We just turned level 17/18
 
Quick question, whats your guys favorite PC that any of you have played? (could be from1 any from any edition)
My first guy. He's a Half-Orc Barbarian from a campaig where the first batch of characters were just jacked. His whole thing is that he's actually a very calm and intelligent guy, despite stereotypes, and he wanted to train future adventurers. I unironically didn't use Rage until like level 6, and I think I was playing like 8 characters at once last time I ran that campaign.
 
Quick question, whats your guys favorite PC that any of you have played? (could be from any from any edition)
I haven't had anything I played in last long enough to sort of be more than "neat" but I would submit Gur-Shaak from the same campaign as Bambu's Imastrius. She was a Jungle Orc (not half-orc, full orc) Barbarian with 20 strength and 7 intelligence, and I like to think I struck a good enough balance at playing her as somewhat of an idiot without being too annoying. Plus she was just fun to play because she would trip someone, kill them in one hit, get a second attack and kill someone else in one hit on basically every turn, I think she probably had as much of a body count as the rest of the party combined (though our Druid definitely ended up carrying way more on the harder fights).

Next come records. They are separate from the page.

{"compound": "IrAl", "space_group": "Pm-3m, No. 221", "system": "freestanding 0.45 nm thick membrane with (100) surface orientation, made, 3 atomic layers, Al-terminated on both sides, T = 300 K, transport along [011]", "method": "r2SCAN", "remark": "not checked against measurements", "Sharvin conductance per unit width [G₀/nm]": 5.34, "ballistic electrical conductance divided by cross-section area [×10¹⁵ S/m²]": 0.921, "ballistic G/A as a fraction of the bulk value": 3.01, "bulk-normalized conductivity (CRTA, same τ as bulk)": 2.13}
{"compound": "Ir (iridium)", "space_group": "Fm-3m, No. 225", "system": "freestanding 0.22 nm thick membrane with (111) surface orientation, made, conduction along [1-21] at 300 K, thickness of 1 atomic plane", "method": "r2SCAN", "remark": "not checked against measurements; the relaxation wasn't fully converged; magnetic here, unlike the bulk, perhaps spuriously", "ballistic conductance per unit width for a Fermi level shift of -0.2 eV [G₀/nm]": 8.58, "ballistic conductance per unit width for a Fermi level shift of -0.1 eV [G₀/nm]": 8.66, "ballistic conductance per unit width for a Fermi level shift of +0.1 eV [G₀/nm]": 8.81, "ballistic conductance per unit width for a Fermi level shift of +0.2 eV [G₀/nm]": 8.71}
{"compound": "Au (gold)", "space_group": "Fm-3m, No. 225", "system": "freestanding 1.75 nm thick membrane with (110) surface orientation, made, 12 monolayers, 300 K, transport along [1-10]", "method": "PBEsol on rescaled r²SCAN geometries", "remark": "not checked against measurements", "ballistic conductance per unit width for a Fermi level shift of -0.2 eV [G₀/nm]": 20.2, "ballistic conductance per unit width for a Fermi level shift of -0.1 eV [G₀/nm]": 21.1, "ballistic conductance per unit width for a Fermi level shift of +0.1 eV [G₀/nm]": 21.4, "ballistic conductance per unit width for a Fermi level shift of +0.2 eV [G₀/nm]": 21.2}
{"compound": "NiSi2 (nickel disilicide)", "space_group": "Fm-3m, No. 225", "system": "freestanding 0.72 nm thick membrane with (100) surface orientation, made, 5 atomic layers, Si-terminated on both sides, T = 300 K, transport along [011]", "method": "PBEsol on rescaled r²SCAN geometries", "remark": "not checked against measurements", "Sharvin conductance per unit width [G₀/nm]": 9.21, "ballistic electrical conductance divided by cross-section area [×10¹⁵ S/m²]": 0.993, "ballistic G/A as a fraction of the bulk value": 1.70, "bulk-normalized conductivity (CRTA, same τ as bulk)": 2.16}
{"compound": "Rh (rhodium)", "space_group": "Fm-3m, No. 225", "system": "freestanding 0.27 nm thick membrane with (110) surface orientation, made, 2 monolayers, 300 K, transport along [001]", "method": "r2SCAN", "remark": "not checked against measurements", "Sharvin conductance per unit width [G₀/nm]": 5.03, "ballistic electrical conductance divided by cross-section area [×10¹⁵ S/m²]": 1.45, "ballistic G/A as a fraction of the bulk value": 0.609, "bulk-normalized conductivity (CRTA, same τ as bulk)": 0.330}
{"compound": "MoSi2 (molybdenum disilicide)", "space_group": "I4/mmm, No. 139", "system": "freestanding 1.95 nm thick membrane with (001) surface orientation, made, 15-atomic-layer slab, both surfaces Si-terminated, unrelaxed spacing of 1.29 Å to the subsurface Mo layer, T = 300 K, transport along [110]", "method": "r2SCAN", "remark": "not checked against measurements", "ballistic conductance per unit width for a Fermi level shift of -0.2 eV [G₀/nm]": 5.72, "ballistic conductance per unit width for a Fermi level shift of -0.1 eV [G₀/nm]": 4.86, "ballistic conductance per unit width for a Fermi level shift of +0.1 eV [G₀/nm]": 5.27, "ballistic conductance per unit width for a Fermi level shift of +0.2 eV [G₀/nm]": 6.03}
{"compound": "Ni2Si (dinickel silicide)", "space_group": "Pnma, No. 62", "system": "freestanding 0.49 nm thick membrane with (100) surface orientation, made, 12-layer slab, Ni-terminated on both sides, outermost Ni–Ni interlayer spacing 0.63 Å before relaxation, transport along [010] at 300 K", "method": "r2SCAN", "remark": "not checked against measurements", "ballistic conductance per unit width for a Fermi level shift of -0.2 eV [G₀/nm]": 5.81, "ballistic conductance per unit width for a Fermi level shift of -0.1 eV [G₀/nm]": 5.12, "ballistic conductance per unit width for a Fermi level shift of +0.1 eV [G₀/nm]": 4.77, "ballistic conductance per unit width for a Fermi level shift of +0.2 eV [G₀/nm]": 4.69}
{"compound": "RuAl (ruthenium aluminide)", "space_group": "Pm-3m, No. 221", "system": "freestanding 1.94 nm thick membrane with (100) surface orientation, made, 13 atomic layers, Al-terminated on both sides, T = 300 K, transport along [011]", "method": "r2SCAN", "remark": "not checked against measurements", "Sharvin conductance per unit width [G₀/nm]": 25.3, "ballistic electrical conductance divided by cross-section area [×10¹⁵ S/m²]": 1.01, "ballistic G/A as a fraction of the bulk value": 0.744, "bulk-normalized conductivity (CRTA, same τ as bulk)": 0.749}
{"compound": "WSi2", "space_group": "I4/mmm", "system": "free-standing 1.78 nm thick (101) film, 18 atomic layers, both faces Si-terminated and cut 0.99 Å above the next W layer, 300 K, current along [1-1-1]", "method": "r2SCAN", "remark": "not checked against measurements", "ballistic conductance per unit width for a Fermi level shift of -0.2 eV [G₀/nm]": 8.60, "ballistic conductance per unit width for a Fermi level shift of -0.1 eV [G₀/nm]": 8.19, "ballistic conductance per unit width for a Fermi level shift of +0.1 eV [G₀/nm]": 6.65, "ballistic conductance per unit width for a Fermi level shift of +0.2 eV [G₀/nm]": 5.40}
{"compound": "NbP (niobium phosphide)", "space_group": "I41md, No. 109", "system": "freestanding 0.67 nm thick membrane with (100) surface orientation, made, 4 monolayers, 300 K, transport along [001]", "method": "PBEsol on rescaled r²SCAN geometries", "remark": "not checked against measurements", "ballistic conductance per unit width for a Fermi level shift of -0.2 eV [G₀/nm]": 1.46, "ballistic conductance per unit width for a Fermi level shift of -0.1 eV [G₀/nm]": 1.69, "ballistic conductance per unit width for a Fermi level shift of +0.1 eV [G₀/nm]": 3.06, "ballistic conductance per unit width for a Fermi level shift of +0.2 eV [G₀/nm]": 2.82}
{"compound": "TiSi2 (titanium disilicide)", "space_group": "Fddd, No. 70", "system": "freestanding 1.24 nm thick membrane with (010) surface orientation, made, a < b < c, 18 atomic layers thick, both surfaces Si-terminated, cut 0.72 Å above the next Ti plane, T = 300 K, transport along [10-1]", "method": "RPBE on rescaled r²SCAN geometries", "remark": "not checked against measurements", "Sharvin conductance per unit width [G₀/nm]": 7.35, "ballistic electrical conductance divided by cross-section area [×10¹⁵ S/m²]": 0.456, "ballistic G/A as a fraction of the bulk value": 0.793, "bulk-normalized conductivity (CRTA, same τ as bulk)": 0.570}
{"compound": "Ru2Si", "space_group": "Pnma", "system": "free-standing 0.62 nm thick (001) film, 10 atomic layers, both faces Si-terminated and cut 0.24 Å above the next Ru layer, 300 K, current along [100]", "method": "RPBE on rescaled r²SCAN geometries", "remark": "not checked against measurements", "ballistic conductance per unit width for a Fermi level shift of -0.2 eV [G₀/nm]": 5.10, "ballistic conductance per unit width for a Fermi level shift of -0.1 eV [G₀/nm]": 4.37, "ballistic conductance per unit width for a Fermi level shift of +0.1 eV [G₀/nm]": 6.01, "ballistic conductance per unit width for a Fermi level shift of +0.2 eV [G₀/nm]": 5.94}
{"compound": "Pd2Si", "space_group": "P-62m", "system": "free-standing 0.65 nm thick (11-20) film, 10 atomic layers, unlike faces with the top one Pd-terminated and cut 0.44 Å above the next Pd layer, 300 K, current along [0001]", "method": "PBEsol on rescaled r²SCAN geometries", "remark": "not checked against measurements", "ballistic conductance per unit width for a Fermi level shift of -0.2 eV [G₀/nm]": 5.20, "ballistic conductance per unit width for a Fermi level shift of -0.1 eV [G₀/nm]": 5.23, "ballistic conductance per unit width for a Fermi level shift of +0.1 eV [G₀/nm]": 4.21, "ballistic conductance per unit width for a Fermi level shift of +0.2 eV [G₀/nm]": 3.85}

I don't think I'm 100% happy with her as a whole but my first character, Lilli a Fairy Rogue, had a pretty fun (read: absolutely ******* abysmal but in a fun way) ending, her cleric friend died while they were trying to stop some bad guy, so she literally just made a deal with a devil (thanks to a very conveniently nearby item) to revive her, and what the devil was probably expecting was to bring her misfortune through the cursed hoard she also got, but then she left in shame and the cleric gave away all of that cursed money to poor people which means literally the entire country got hit with the curse. The bad guy that they failed to stop ended up causing tens of thousands of deaths before being stopped, the cursed money caused hundreds of thousands with no obvious end to the misery in sight. And then a devil came knocking at her door.
 
Very pleased with Lilli's ending, one of the most glorious cascading tragedies I've ever DM'd for.